Questions:
1) According to the text on divorce and taxes, which form should be filed to change your address?
2) Decide whether each of these statements agrees with the text on divorce and taxes, answering yes or no and quoting the words that settle it: (a) Filing status depends on marital status as of June 30 of the year in question. (b) Both parents may claim their children in their tax filings. (c) When custody is split evenly, the spouse with the highest Adjusted Gross Income may claim the dependents.

Text:
The Long-Term Costs of Divorce

From a taxing divorce to an arduous task of revising your taxes, the work involved in transitioning back to single life seems to linger endlessly. Luckily, the light at the end of the tunnel is near. Consider these points when you file your taxes to get there sooner.

What You Need to Do

After your divorce, you’ll have to be proactive in taking steps to update your information with the IRS. You should:

  • File Form 8822 to change your address
  • Inform the Social Security Administration of any name changes with Form SS-5, Application for a Social Security Card
  • Submit a new Form W-4 to update your marital status and change your tax withholdings

What Is My Filing Status?

Your tax filing status depends on your marital status as of December 31 of the year you’re filing for. If your divorce has been finalized by the end of the year, you can file as single for the year.

If you and your partner have been living in separate residences pending your divorce, you may qualify as head of household. Typically, this status is afforded to those who have lived separately for more than six months. If you do not qualify, you will have to file jointly or separately.

Tax Deductions

Alimony is a common consideration for divorcees’ filings. How it’s handled depends on when your divorce was settled. If your marriage was settled:

  • Before December 31, 2018: The paying spouse can claim payments as a tax deductible, and the receiving spouse must report alimony as taxable income.
  • On or after January 1, 2019: The paying spouse cannot deduct alimony payments, and the receiving spouse does not need to report the payments as taxable income.

Additionally, a spouse could deduct the fees accrued from getting alimony or tax help during their divorce. Other divorce-related fees, such as the legal and court costs associated with finalizing your dissolution of marriage, are not deductible.

Who Can Claim Dependents?

If you and your partner have any children, only one of you may claim them in your tax filings. The parent eligible to claim dependents is the one with primary custody. In the event that your custody schedule is split evenly, the spouse with the highest Adjusted Gross Income may claim the dependents.

Dataset section:

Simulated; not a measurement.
{"formula": "FeTeSe", "space_group": "Pmn2_1", "property": "orbital make-up of the electronic states", "method": {"name": "r²SCAN, with Löwdin's projections of the states", "program": "our DFT code", "known_error": "In our tests on 61 crystals, our DFT code and VASP agreed within 0.05 eV on a centre and 1 point on a share nine times in ten, but another choice of orbitals often changes a share by 10 to 60% of itself, and typically moves a centre by 0.1 eV, or by 0.3 for an early metal's d and 0.7 for a metal's p."}, "notes": ["Our DFT code projects the states on free atoms' orbitals, made orthogonal by Löwdin's method, and our own script averages over energy, so counts and shares are approximate.", "A shell's centre is the mean energy of the middle 80% of its filled states, over all its element's atoms, and its marks are the means around their 10% and 90% points. Its count includes its share of the bonds, so a formally empty shell has one too.", "Energies are from the Fermi level, and states are counted down to −12 eV, or −17 for Te 5s, Te 5p and Se 4p. A shell may have gaps between its marks, so its centre is a mean and needn't be a level. Weight in a distant band can pull a mark far out, and the centre too.", "Densities of states are of both spins, and are converged to about 5%, except beside narrow peaks and in dips. Those at the Fermi level are averaged over about 0.1 eV, so beside a steep edge they take in its tail.", "The rest of the states lies in shells that aren't named, such as most elements' outer s, or in no orbital, as between the atoms. Most metals' empty p shells aren't projected on, so their neighbours' counts and shares take in part of that weight.", "These states are calculated without spin–orbit coupling, which would split Se 4p and Te 5p.", "The remaining notes are on the crystal's structure and ground state.", "Without a U, r²SCAN can turn an insulating sulfide or selenide with moments into a metal, as r²SCAN did GaV₄S₈ in our tests, though most such metals had no gap in HSE06 either.", "r²SCAN can give a metal moments that are too large, or that the real one lacks, and can choose the wrong order."], "structure": {"cell": {"a": 3.88, "b": 5.385, "c": 6.412}, "sites": [["Fe", "2a", 0, 0.231, 0], ["Te", "2a", 0, 0.443, 0.3723], ["Se", "2a", 0, 0.0537, 0.6267]], "relaxed_in": "r²SCAN", "starting_structure": "a calculated one from the Open Quantum Materials Database"}, "values": {"filled_shells": {"Fe 3d": {"electrons_per_atom": 6.5, "centre_eV": -3.14, "lower_mark_eV": -4.8, "upper_mark_eV": -0.6}, "Te 5s": {"electrons_per_atom": 1.9, "centre_eV": -11.73, "lower_mark_eV": -13.9, "upper_mark_eV": -8.1}, "Te 5p": {"electrons_per_atom": 4.3, "centre_eV": -3.55, "lower_mark_eV": -6.2, "upper_mark_eV": -0.9}, "Se 4p": {"electrons_per_atom": 4.6, "centre_eV": -3.81, "lower_mark_eV": -6.0, "upper_mark_eV": -1.4}}, "states_at_the_fermi_level_per_eV_per_atom": 0.31, "mean_states_per_eV_per_atom_in_ranges_from_the_fermi_level": {"−1.5 to 0 eV": 0.65, "−0.3 to 0 eV": 0.48, "0 to 0.3 eV": 0.22, "0 to 1.5 eV": 0.68}, "shares_at_the_fermi_level_percent": {"Fe 3d": 55, "Te 5p": 24, "Se 4p": 15, "Te 5s": 1, "the rest": 5}, "states_at_the_fermi_level_per_eV_per_atom_of_its_element": {"Fe 3d": 0.51, "Te 5s": 0.007, "Te 5p": 0.23, "Se 4p": 0.14}}, "ground_state": {"method": "r²SCAN", "program": "our DFT code", "energy_above_hull_meV_per_atom": 114, "magnetic_order": "antiferromagnetic"}, "notes_on_the_results": {"notes": ["Within 1.5 eV of the Fermi level the density of states, per eV and atom and averaged over about 0.1 eV, is highest (1.33) at +0.85 eV. It stays above half of that from +0.53 to +1.43 eV. Within 1.5 eV of the Fermi level it is lowest (0.22) at +0.15 eV."]}, "run_times": {"this_property": ["Our DFT code, r²SCAN single point with density of states (6 atoms, 378 k-points, 2,040-point k-mesh for the density of states, spin-polarised): 2.8 min on 16 vCPUs (Intel Xeon)."]}}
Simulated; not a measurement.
{"formula": "Rb2CeNpO6", "space_group": "Fm-3m", "property": "band gap", "method": {"name": "HSE06, without phonons or spin–orbit coupling", "program": "dft", "known_error": "We have no test on such magnets, and in our tests on four magnetic dioxides of actinides HSE06 missed the measured gap by 0.3 eV on average."}, "notes": ["Whether the gap is direct is judged in the zone of the magnetic cell, which is twice as large as the crystal's primitive cell and folds its bands.", "Spin–orbit coupling, which is left out, splits a partly filled f shell, and may change this gap markedly.", "The remaining notes are on the crystal's structure and ground state.", "A partly filled 5f shell has several states in r²SCAN, and a calculation can end in one that is up to 0.1 eV per atom above the lowest, with another gap and another ranking of the magnetic orders.", "The ground state's moments on neptunium are the spins alone, without the orbital moments that spin–orbit coupling brings. The real moments on neptunium, and their order, may be quite different, or they may vanish.", "r²SCAN puts the filled 5f levels of neptunium too high and the empty ones too low, so the real gap may be much wider than r²SCAN's, as it was by 1.5 to 2 eV in our tests of three dioxides.", "r²SCAN can choose the wrong magnetic order, or give one to a crystal that really has none."], "caution": "The crystal's structure or ground state is in some doubt; see the notes after the results.", "structure": {"cell": {"a": 8.668}, "sites": [["Rb", "8c", 0.25, 0.25, 0.25], ["Ce", "4a", 0, 0, 0], ["Np", "4b", 0.5, 0.5, 0.5], ["O", "24e", 0.2607, 0, 0]], "relaxed_in": "r²SCAN", "starting_structure": "a calculated one from the Alexandria database"}, "values": {"band_gap_eV": 3.49, "gap_type": "direct", "least_direct_gap_eV": 3.49, "band_gap_with_spin_orbit_eV": null}, "ground_state": {"method": "r²SCAN", "program": "dft", "energy_above_hull_meV_per_atom": 45, "band_gap_eV": 1.58, "band_gap_with_spin_orbit_eV": 1.36, "magnetic_order": "antiferromagnetic", "kind_of_order_is_decided_in_this_method": false}, "notes_on_the_results": {"notes": ["HSE06 with spin–orbit coupling isn't set up here for magnets. The change that the coupling makes in r²SCAN would leave a gap of 3.26 eV, but what it does to this partly filled shell there needn't hold in HSE06.", "The remaining notes are on the crystal's structure and ground state.", "The magnetic order is undecided, since the lowest states are too close to rank with confidence."]}, "run_times": {"this_property": ["HSE06 single point with band energies, 2 runs (20 atoms, 25 k-points, bands at 5 k-points, spin-polarised): 3.8 to 5.7 min each on 16 vCPUs (Intel Xeon).", "PBEsol+U single point, 2 runs (20 atoms, 16 k-points, spin-polarised): 25 to 28 s each on 4 vCPUs (Intel Xeon).", "PBEsol+U search for the lowest filling of the orbitals (20 atoms, 16 k-points, spin-polarised, light settings): 55 s on 4 vCPUs (Intel Xeon).", "Together these used 2.6 vCPU-hours."]}}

Answers:
1) Form 8822.

2)
(a) No: "Your tax filing status depends on your marital status as of December 31 of the year you’re filing for."
(b) No: "only one of you may claim them in your tax filings."
(c) Yes: "In the event that your custody schedule is split evenly, the spouse with the highest Adjusted Gross Income may claim the dependents."